24 August 2025  Luke 13:22-30

“Many, I tell you, will attempt to enter but will not be strong enough.”

Luke 13:24

 

To “level up” is gamer slang from the early 2000s. It means to acquire more skills, more power, and become more successful at the game.

 

Repentance is a kind of “levelling up.”

 

Bishop Robert Barron has said over and over again how the dumbing down of Catholic teaching in the late 20th century has been a pastoral disaster. We have lost two entire generations, going on three, that way. We gave up so much intellectual ground that when the “new atheism” emerged in the years immediately following 9/11 many Catholics and other Christians had scarcely any idea what to say, and churches began hemorrhaging young adult members at an unsustainable rate – for every person who comes into the Catholic Church through the front door via Baptism and Confirmation, seven leave through the back door. Other Christian denominations are in even worse shape. This gave rise to Bishop Barron’s Word on Fireevangelical Catholic ministry association, along with Reasonable Faith led by William Lane Craig, and podcasts like Justin Brierly’s Unbelievable, and Matt Fradd’s Pints with Aquinas. They are recognitions that the Church has to “level up” if we are going to be any kind of effective Christian witness.

 

It is a kind of repentance.

 

There are some very hopeful signs that this levelling up is starting to bear fruit. Journalist Douglas Murray, who has written best-selling examinations of current cultural trends like The Madness of Crowds, The War on the West, and On Democracies and Death Cults, has said that he gave up his Christian faith for atheism in the early 2000s, and initially he was exhilarated by a sense of liberation and new possibilities.
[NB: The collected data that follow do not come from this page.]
Relaxed structures from a DFT study of Si substituting for Al at the Σ9 (221)[1-10] symmetric tilt grain boundary in CsCl-type NiAl

They can include metastable forms and reference structures, such as a clean host or a free molecule. Learned potentials proposed many of the starting structures, and made any amorphous part.

A slab (Al83Ni84Si), relaxed in r2SCAN with the first 21 atoms held:
168
Lattice="6.075 6.075 0 -6.075 6.075 0 0 0 39.63" pbc="T T F"
Ni -2.024 4.349 16.581
Ni 2.026 4.349 16.581
Ni 0.001 10.424 16.581
Ni -4.049 5.957 16.733
Ni 0.001 5.957 16.733
Ni 4.051 5.957 16.733
Al -2.024 2.251 17.849
Al 2.026 2.251 17.849
Al 0.001 8.326 17.849
Al 0.001 0.313 17.891
Al -2.024 6.388 17.891
Al 2.026 6.388 17.891
Al -4.049 4.27 18.435
Al 0.001 4.27 18.435
Al 4.051 4.27 18.435
Ni 0.001 2.087 19.417
Ni -2.024 8.162 19.417
Ni 2.026 8.162 19.417
Ni -4.049 6.499 19.472
Ni 0.001 6.499 19.472
Ni 4.051 6.499 19.472
Al 0.006 0.576 6.517
Al -2.024 6.688 6.525
Al 2.036 6.688 6.525
Ni -4.047 8.003 7.022
Ni 4.06 8.003 7.023
Ni 0.007 8.042 7.124
Al 0.006 3.286 7.247
Al -2.037 9.388 7.2
Al 2.049 9.388 7.2
Ni -2.022 4.568 7.86
Ni 2.034 4.568 7.86
Ni 0.006 10.595 7.902
Al -4.04 5.931 8.227
Al 0.005 5.904 8.198
Al 4.05 5.931 8.226
Ni 0.005 1.223 8.843
Ni -1.964 7.343 8.86
Ni 1.975 7.342 8.86
Al -2.026 2.573 9.29
Al 2.034 2.573 9.29
Si 0.004 8.652 9.309
Ni 0.005 3.945 9.7
Ni -1.971 9.981 9.677
Ni 1.981 9.98 9.677
Al -2.028 5.278 10.206
Al 2.036 5.277 10.206
Al 0.004 11.372 10.222
Ni 0.005 6.68 10.634
Ni -4.045 6.619 10.677
Ni 4.053 6.618 10.677
Al 0.003 1.913 11.182
Al -2.041 7.981 11.196
Al 2.047 7.981 11.196
Ni 0.003 9.314 11.568
Ni -2.015 3.267 11.652
Ni 2.02 3.268 11.652
Al -4.051 4.586 12.1
Al 0.002 4.611 12.094
Al 4.056 4.586 12.099
Ni -2.031 5.953 12.621
Ni 2.032 5.953 12.621
Ni 0.001 12.027 12.629
Al 0.001 7.312 13.038
Al -4.055 7.306 13.053
Al 4.058 7.306 13.053
Ni 0.001 2.548 13.572
Ni -2.029 8.611 13.574
Ni 2.03 8.611 13.574
Al -2.024 3.956 14.04
Al 2.026 3.956 14.04
Al 0.001 10.018 14.021
Ni -4.057 5.31 14.409
Ni 0 5.325 14.404
Ni 4.057 5.309 14.409
Al 0 0.49 15.148
Al -2.028 6.565 15.147
Al 2.03 6.565 15.147
Ni -4.054 8.035 15.361
Ni 0 8.03 15.354
Ni 4.053 8.036 15.362
Al 0.001 3.284 15.898
Al -2.023 9.352 15.899
Al 2.025 9.352 15.899
Al -2.024 5.569 20.411
Al 2.026 5.569 20.411
Al 0.001 11.644 20.411
Al -2.024 2.719 20.874
Al 2.025 2.719 20.874
Ni -4.05 4.188 20.867
Ni 0 4.187 20.867
Ni 4.05 4.187 20.867
Al 0.001 8.794 20.873
Ni 0 1.574 21.796
Ni -2.025 7.649 21.795
Ni 2.025 7.648 21.795
Al -4.049 6.246 22.135
Al 0.001 6.246 22.135
Al 4.051 6.246 22.136
Ni -2.025 4.795 22.661
Ni 2.026 4.795 22.661
Ni 0.001 10.87 22.661
Al 0.001 3.508 23.167
Al -2.024 9.582 23.167
Al 2.026 9.582 23.167
Ni -2.025 2.149 23.573
Ni 2.025 2.149 23.573
Ni 0 8.224 23.573
Al 0.001 0.787 24.09
Al -2.024 6.862 24.09
Al 2.025 6.862 24.09
Ni -4.05 5.527 24.538
Ni 0 5.528 24.538
Ni 4.05 5.528 24.538
Al -2.025 4.174 25.044
Al 2.025 4.174 25.044
Al 0 10.249 25.044
Ni 0.001 2.82 25.522
Ni -2.025 8.895 25.522
Ni 2.025 8.895 25.522
Al -4.05 7.556 25.977
Al 0 7.556 25.977
Al 4.05 7.556 25.977
Ni 0.001 0.122 26.499
Ni -2.024 6.197 26.498
Ni 2.026 6.197 26.499
Al -4.05 4.852 26.919
Al 0 4.852 26.919
Al 4.05 4.852 26.919
Ni -2.024 3.545 27.432
Ni 2.025 3.545 27.432
Ni 0 9.62 27.432
Al 0 2.118 27.889
Al -2.025 8.193 27.889
Al 2.025 8.193 27.889
Ni -4.05 6.824 28.304
Ni 0 6.824 28.304
Ni 4.05 6.824 28.304
Al -2.024 5.574 29.068
Al 2.026 5.574 29.068
Al 0.001 11.649 29.068
Ni -4.048 4.113 29.227
Ni 0.002 4.112 29.227
Ni 4.052 4.113 29.227
Al -2.024 2.793 29.747
Al 2.026 2.793 29.747
Al 0.001 8.868 29.747
Ni 0.001 1.705 30.373
Ni -2.024 7.78 30.372
Ni 2.026 7.78 30.372
Ni -4.048 6.181 30.623
Ni 0.002 6.181 30.623
Ni 4.052 6.181 30.623
Al 0.002 3.768 31.683
Al -2.023 9.842 31.684
Al 2.026 9.843 31.684
Al -2.023 5.973 31.944
Al 2.027 5.972 31.944
Al 0.002 12.047 31.944
Al -4.05 7.877 32.301
Al 0.001 7.877 32.301
Al 4.052 7.877 32.302
Ni -2.024 3.996 33.119
Ni 2.026 3.996 33.12
Ni -4.047 5.569 33.133
Ni 0.003 5.57 33.134
Ni 4.053 5.569 33.133
Ni 0.001 10.071 33.12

Twenty years on, however, he acknowledges that atheism has almost nothing to say about suffering, tragedy, and death, and can scarcely comprehend forgiveness, remorse, regret, or reconciliation. Atheists believed that philosophy and poetry would take the place of holy scripture, but philosophy classes are still small and arid, and poetry books are piling up in hangars rather than flying off the shelves. In a recent interview, Murray said almost longingly about his abandoned Christian faith, “I don’t really understand people who don’t wish it to be true.”

 

He’s thinking about repenting.

 

But the wish to believe is not faith, and it does not make people strong enough to enter through the narrow door. It may be a consolation to Christians that there are millions of Douglas Murrays out there who are wishing the gospel were true, but they will not level up far enough to squeeze through the narrow door until we level up far enough to stand up not just to the cheap shots of critics like Bill Maher, Sam Harris, and Richard Dawkins, but also the questions of honest inquirers who are seeking answers that respect their intellectual integrity. Our Bibles cannot remain in such pristine condition. They need to be dog-eared, underlined, and annotated in the margins in order for us to “be ready to account for the hope that is in” us (see I Peter 3:15). We need to live our lives in such a way that people ask questions, and then we have to give them answers.

 

That is what repentance looks like for us now. Because repentance is a kind of levelling up.

 

Justin Brierly asked Douglas Murray once what it would take for him to reclaim his Christian faith. Murray said, “I need to hear a voice.”

 

Maybe the voice will be ours. But not until we level up.